April 2nd, 2014 1 comment

Imagination Technologies has published a blog post about Newton, a tiny reference design for wearables based on Ingenic JZ4775 MIPS SoC found in some recent smartwatches such as SmartQ Z1 (The CPU not the module). This module targets wearables, IoT, healthcare, home appliances, security, industrial control, consumer electronics and more.

Ingenic_Newton

Newton Specifications:

  • SoC – Ingenic JZ4775 MIPS Xburst processor @ 1 GHz with 2D GPU, and VPU supporting 720p@30fps for MPEG-2, MPEG-4, VC-1, H.264, VP8, and RV9 codecs.
  • System Memory -  Up to 3GB mobile DDR3/DDR2/LPDDR1
  • Storage – Up to 32 GB eMCP eMMC flash
  • Display Support – LCD or EPD, with touch panel and  backlight
  • Audio – Digital MIC and Speaker
  • Connectivity – 4-in-1 combo with Wi-Fi (802.11 a/b/g/n at 2.4/5 GHz), Bluetooth 4.0 + EDR (including Bluetooth LE support), NFC, and FM
  • Sensors – 3-axis gyroscope, accelerometer magnetometer, pressure, humidity and temperature, bio-signal detection and processing
  • USB – USB OTG signals
  • Expansion ports – UART, I2C, USB, GPIO, and “motor” support (PWM?)
  • Power Supply – USB (5V) or Battery (3.7 to 4.2V) with PMU  and charger
  • Power Consumption – Standby power:  4mW,  MP3 playback: 100mW on average,  with peak power consumption at ~260mW.
  • Dimensions – 21.6mm x 38.4mm x 3.2mm (But hardware manual: Max size is 41.4mm x 21.6mm)

Ingenic_JZ4775_Newton

Linux 3.0.8, Android 4.4 KitKat and several real-time operating systems have already been ported to the Newton platform, and developers/customers can access the open source drivers. Ingenic can also provide software packages for voice or gesture control for user interfaces.

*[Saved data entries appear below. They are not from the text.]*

Relaxed point defects in TeSe2SMg4 (Pmm2)

Each is one defect in a periodic cell, named by the atoms that it adds and removes. Nearby atoms may have rearranged, and its site needn't be the most stable one. Unless it was free, the lattice is the bulk crystal's, which may come from another functional.

One S vacancy (Mg48S11Se24Te12, charge +2), relaxed in r2SCAN+rVV10:
95
Lattice="-8.4634 0 5.8718 8.4634 0 5.8718 0 25.7873 0" pbc="T T T"
Te -0.009 -0.002 0.014
Se -0.003 21.013 0.065
Mg 2.115 4.676 1.498
Mg 2.118 16.93 1.527
Mg -2.112 21 1.504
Mg 2.117 21.017 1.483
Mg 2.117 25.741 1.712
Mg -2.108 25.769 1.761
S -2.215 10.992 2.796
Se -2.076 6.832 2.885
Se 2.116 6.867 2.925
S 2.118 14.788 2.88
S -2.078 14.864 2.877
Te 2.116 2.414 2.981
Te -2.108 2.472 2.98
Se -2.117 18.895 2.979
Se 2.117 18.949 3.012
Te -2.107 23.307 2.986
Te 2.116 23.311 2.985
Mg -4.319 11.006 4.168
Mg -4.182 14.897 4.168
Mg -0.004 14.878 4.237
Mg 4.241 14.879 4.237
Mg -4.168 6.753 4.309
Mg -0.013 6.737 4.362
Mg 4.246 6.736 4.361
Mg -4.243 18.98 4.412
Mg -0.013 19.004 4.437
Mg 4.247 19.004 4.437
Mg -0.61 10.97 4.582
Mg 4.846 10.97 4.582
Mg 0.007 2.449 4.699
Mg 4.225 2.45 4.698
Mg -4.241 2.476 4.674
Mg -4.221 23.27 4.7
Mg 0.002 23.281 4.702
Mg 4.23 23.281 4.702
Se -4.162 8.965 5.744
S -4.198 12.92 5.721
Se -0.006 8.896 5.815
Se 4.24 8.895 5.814
S -0.032 12.934 5.807
S 4.268 12.935 5.806
Te -4.222 -0.002 5.885
Se 0.017 4.74 5.904
Se 4.216 4.74 5.905
Se -8.435 4.773 5.89
Se -4.26 4.773 5.892
Se -8.42 16.813 5.863
Se -4.272 16.812 5.864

During Google recent Android Wear announcement, Google mentioned Broadcom, Intel, Mediatek and Qualcomm, as well as Imagination Technolgies as key SoC and IP partners, so this module might also be used in devices running Android Wear. This was strongly implied in Imagination’s blog post, but they never explicitly confirmed Ingenic Newton was an Android Wear platform.

PD_JZ4775_NEWTON Board Description (Click to Enlarge)

PD_JZ4775_NEWTON Board Description (Click to Enlarge)

Neither pricing and availability have been disclosed. Since they will only provide source code to “customers”, I doubt this type of module will be available to hobbyists. Further details about the module, including an hardware reference manual, are available on Ingenic Newton page.